Detecting Essence Code Clones via Information Theoretic Analysis
Lida Zhao, Shihan Dou, Yutao Hu, Yueming Wu, Jiahui Wu, Chengwei Liu, Lyuye Zhang, Yi Liu, Jun Sun, Xuanjing Huang, Yang Liu
TL;DR
This work defines essence clones as core-logic–driven relationships within code blocks and introduces ECScan, an information-theoretic detector that weights lines by their information content. Using TF-IDF-inspired line weights and a four-stage pipeline (Lexical Analysis, Weight Assignment, Locate & Filter, Verify), ECScan emphasizes semantic core logic to detect essence clones regardless of peripheral differences.

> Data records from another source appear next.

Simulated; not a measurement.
{"formula": "Fe(C7H6O2N)2·2H2O", "space_group": "P2_1/c", "property": "a calculation that gave no result", "of": {"calculation": "magnetocrystalline anisotropy", "settings": {"functional": "r2SCAN", "self-consistent": false}}, "method": {"name": "magnetocrystalline anisotropy, for the crystal as relaxed in r²SCAN+rVV10", "program": "dft"}, "notes": ["The remaining notes are on the crystal's structure and ground state.", "Without a U, the gap in r²SCAN+rVV10 of a compound with moments on an open d shell can be several times too narrow.", "r²SCAN+rVV10 can choose the wrong magnetic order, or give one to a crystal that really has none."], "caution": "The crystal's structure or ground state is in some doubt; see the notes after the results.", "structure": {"cell": {"a": 9.113, "b": 8.41, "c": 11.056, "beta": 124.83}, "sites": [["N", "4e", 0.2579, 0.0696, 0.0554], ["H", "4e", 0.0183, 0.1542, 0.2004], ["H", "4e", 0.0899, 0.5151, 0.7872], ["H", "4e", 0.1504, 0.1779, 0.8548], ["H", "4e", 0.1754, 0.0441, 0.64], ["H", "4e", 0.2792, 0.7044, 0.3438], ["H", "4e", 0.3014, 0.0426, 0.5648], ["H", "4e", 0.3898, 0.5335, 0.7611], ["H", "4e", 0.4413, 0.2283, 0.4113], ["Fe", "2a", 0, 0, 0], ["C", "4e", 0.1456, 0.6676, 0.0241], ["C", "4e", 0.2615, 0.5298, 0.1231], ["C", "4e", 0.2735, 0.153, 0.9602], ["C", "4e", 0.4085, 0.6668, 0.3714], ["C", "4e", 0.408, 0.0346, 0.1873], ["C", "4e", 0.4223, 0.5797, 0.2707], ["C", "4e", 0.437, 0.2045, -0.0071], ["O", "4e", 0.0895, 0.0583, 0.2172], ["O", "4e", 0.0962, 0.6672, 0.8914], ["O", "4e", 0.1028, 0.7277, 0.5797]], "relaxed_in": "r²SCAN+rVV10", "starting_structure": "a measured one from the Crystallography Open Database"}, "ground_state": {"method": "r²SCAN+rVV10", "program": "dft", "energy_above_hull_meV_per_atom": 154, "magnetic_order": "ferromagnetic", "kind_of_order_is_decided_in_this_method": false}, "notes_on_the_results": {"notes": ["The anisotropy is not settled, since second variation comes out unstable, and self-consistent runs alone aren't made for an order of so low a symmetry. The finest k-mesh has 18 points, with a smearing of 0.05 eV. An unstable response may be the method's fault, or the calculated collinear order may be no minimum.", "The remaining notes are on the crystal's structure and ground state.", "The magnetic order is undecided, since the lowest states are too close to rank with confidence.", "The gap depends on the order: in r²SCAN+rVV10 and on the same k-points, another state, with opposed spins and no net moment, has a gap that is 0.09 eV wider."]}, "run_times": {"this_calculation": ["r²SCAN single point with force-theorem magnetic anisotropy, stopped by an error, 3 runs (78 atoms, 18 k-points, spin-polarised): 1.9 to 6.2 min each on 16 vCPUs (AMD EPYC), summing to 13 min.", "r²SCAN single point (78 atoms, 18 k-points, spin-polarised): 5.3 min on 16 vCPUs (AMD EPYC).", "pymatgen, Ewald sums of magnetic dipoles: 1 s on 4 vCPUs (Intel Xeon).", "Together these used 4.8 vCPU-hours."]}}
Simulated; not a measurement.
{"formula": "Pd12Ag5Au", "space_group": "C2/m", "property": "electric field gradients and quadrupole couplings", "method": {"name": "r²SCAN", "program": "our DFT code", "known_error": "In our tests on 74 crystals, 83 quadrupole couplings of various elements lay typically 10% from the measured ones, and within 25% four times in five, though small ones can be far off."}, "notes": ["The gradients are for atoms at rest. Vzz is the tensor's principal value of largest size. A coupling is the size of eQVzz/h, for the isotope's tabulated quadrupole moment Q (Stone, IAEA, INDC(NDS)-0833, 2021). A site's number counts its element's sites in the structure's order. The gradients are calculated with harder PAW data than usual, which can change the gradients at elements other than Au by about a tenth.", "Spin–orbit coupling is left out, which can move the gradients at and beside Au. In our tests it moved some heavy elements' by next to nothing, and Bi's in Bi₂Se₃ by over half."], "caution": "Some of these results are doubtful; see the notes after them.", "values": {"sites": {"Pd1": {"Vzz_1e21_V_per_m2": 2.29, "asymmetry": 0.27, "isotope": "105Pd", "quadrupole_coupling_size_MHz": 36.6, "highest_NQR_line_MHz": 10.8}, "Pd2": {"Vzz_1e21_V_per_m2": 2.43, "asymmetry": 0.65, "isotope": "105Pd", "quadrupole_coupling_size_MHz": 38.8, "highest_NQR_line_MHz": 10.9}, "Pd3": {"Vzz_1e21_V_per_m2": 2.51, "asymmetry": 0.74, "isotope": "105Pd", "quadrupole_coupling_size_MHz": 40.1, "highest_NQR_line_MHz": 11.1}, "Pd4": {"Vzz_1e21_V_per_m2": 2.34, "asymmetry": 0.39, "isotope": "105Pd", "quadrupole_coupling_size_MHz": 37.4, "highest_NQR_line_MHz": 10.9}, "Ag1": {"Vzz_1e21_V_per_m2": 1.29, "asymmetry": 0.38}, "Ag2": {"Vzz_1e21_V_per_m2": 1.24, "asymmetry": 0.5}, "Ag3": {"Vzz_1e21_V_per_m2": null}}}, "structure": {"cell": {"a": 14.477, "b": 8.399, "c": 4.892, "beta": 108.53}, "sites": [["Pd", "4g", 0, 0.3322, 0], ["Pd", "4h", 0, 0.1676, 0.5], ["Pd", "8j", 0.1667, 0.1672, 0.3328], ["Pd", "8j", 0.167, 0.3321, 0.833], ["Ag", "2a", 0, 0, 0], ["Ag", "4i", 0.1665, 0, 0.8329], ["Ag", "4i", 0.3327, 0, 0.6671], ["Au", "2d", 0, 0.5, 0.5]], "relaxed_in": "r²SCAN", "starting_structure": "a calculated one from the Alexandria database"}, "ground_state": {"method": "r²SCAN", "program": "our DFT code", "energy_above_hull_meV_per_atom": 19, "magnetic_order": "none"}, "notes_on_the_results": {"notes": ["In 10²¹ V/m², Vzz comes out as −0.46 (asymmetry 0.29) at Ag3. That isn't given as a value, since it changes much with the k-points.", "At Au, a coarser mesh of k-points changes the gradient by 24%.", "By Löwdin's projections, Au's d orbitals hold 9.72 electrons, and dxy + dx²−y² − (dxz + dyz)/2 − dz² is −0.01, with z along the axis of Vzz. These counts move charge from anions to cations, so they compare only between sites with like neighbours, and to about 0.03 electron. A positive imbalance makes Vzz more positive, but uneven p orbitals, which aren't counted, often outweigh it.", "The gradient at Pd1, Pd2, Pd3 and Pd4 is what is left of large parts that cancel. In our repeats of gradients over 0.3 × 10²¹ V/m² that passed our other checks, our DFT code's and VASP's sizes differed by over a quarter at 3 of 36 sites of Pd and 12 of 55 of Pt.", "At Pd1, Pd2, Pd3, Pd4, Ag1 and Ag2, a coarser mesh of k-points may change the gradient by up to a quarter, or by 0.04 × 10²¹ V/m² where it is small."]}, "run_times": {"this_property": ["Our DFT code, r²SCAN single point with electric field gradients, 2 runs (18 atoms, 800 eV cutoff): 2.0 min (324 k-points) and 2.2 min (704 k-points) on 16 vCPUs.", "Our DFT code, r²SCAN single point (18 atoms, 768 k-points): 2.2 min on 16 vCPUs (Intel Xeon).", "Together these used 1.7 vCPU-hours."]}}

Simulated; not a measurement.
{"formula": "KCl", "space_group": "Fm-3m", "property": "the electronic and static permittivities, Born charges and optical vibrations at Γ", "method": {"name": "the dielectric response, starting from the crystal as relaxed in RPBE", "program": "our DFT code", "run_in": "RPBE", "as_run": ["Our DFT code calculated the response to a field and the vibrations at Γ by perturbation theory in RPBE, for the relaxed crystal."], "by_quantity": ["birefringence: RPBE, of the electrons alone, at long wavelengths; in size", "refractive index: RPBE, of the electrons alone, at long wavelengths"], "in_general": "Perturbation theory gives the electronic permittivity and, except in most magnets, the Born charges. Where it can't take the ground state's functional, another stands in. Harmonic vibrations give the ions' part. Against measurements, r²SCAN's electronic permittivity was typically 5% off (HSE06's 2%), at worst 31% high or 66% low, and the top frequency 3%. Across 120 crystals, r²SCAN's static permittivity was typically 4% off below 20, and 21% above. Our DFT code gives the electrons' response and force constants. A repeat uses VASP. Our own scripts take slopes where runs give only forces or Berry phases, impose symmetry and sum rules, find the modes, and apply Gonze and Lee's formulas."}, "notes": ["Our DFT code calculated the response to a field and the vibrations at Γ by perturbation theory in RPBE, for the relaxed crystal."], "values": {"electronic_permittivity": 2.15, "static_permittivity": 6.6, "refractive_index": 1.467, "birefringence": 0, "lowest_optical_vibration_at_Γ_in_cm⁻¹": 105, "highest_vibration_at_Γ_without_the_longitudinal_shift_in_cm⁻¹": 105, "highest_vibration_at_Γ_with_the_longitudinal_shift_in_cm⁻¹": 183}, "structure": {"cell": {"a": 6.582}, "sites": [["K", "4a", 0, 0, 0], ["Cl", "4b", 0.5, 0.5, 0.5]], "relaxed_in": "RPBE", "starting_structure": "a measured one from the Crystallography Open Database"}, "notes_on_the_results": {"notes": ["Electronic permittivity ε∞, with the ions held: 2.15. Well below the gap and above the vibrations, the mean gives a refractive index of 1.467.", "Born charges in e, as means over directions: K +1.14, Cl −1.14.", "Static permittivity, with the ions free and the cell held: 6.57. The ions' part comes from the vibration at 105 cm⁻¹, whose kinetic energy is 52% Cl and 48% K.", "Optical vibrations at Γ, without the longitudinal shift, in cm⁻¹: 105* (×3). Those marked * are infrared-active. With the field that a long polar wave brings, the highest frequency in any direction is 183 cm⁻¹."]}, "run_times": {"this_calculation": ["Our DFT code, RPBE DFPT Γ-point phonons, permittivity and Born charges with their ground state (2 atoms, 5×5×5 k-mesh): 8 s on 4 vCPUs (Intel Xeon)."]}}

Evaluations on BigCloneBench and four real-world Java projects show ECScan achieves high precision and robust recall for essence and general Type-3 clones, with an average F1 around 0.85 on essence detection and competitive performance against leading detectors for broader clone types. The method demonstrates scalable performance and practical utility for developers seeking to improve code quality and maintainability by focusing on semantically meaningful code segments, while also acknowledging limitations in extremely large datasets and edge cases with little core logic.
Abstract
Code cloning, a widespread practice in software development, involves replicating code fragments to save time but often at the expense of software maintainability and quality. In this paper, we address the specific challenge of detecting "essence clones", a complex subtype of Type-3 clones characterized by sharing critical logic despite different peripheral codes. Traditional techniques often fail to detect essence clones due to their syntactic focus. To overcome this limitation, we introduce ECScan, a novel detection tool that leverages information theory to assess the semantic importance of code lines. By assigning weights to each line based on its information content, ECScan emphasizes core logic over peripheral code differences. Our comprehensive evaluation across various real-world projects shows that ECScan significantly outperforms existing tools in detecting essence clones, achieving an average F1-score of 85%. It demonstrates robust performance across all clone types and offers exceptional scalability. This study advances clone detection by providing a practical tool for developers to enhance code quality and reduce maintenance burdens, emphasizing the semantic aspects of code through an innovative information-theoretic approach.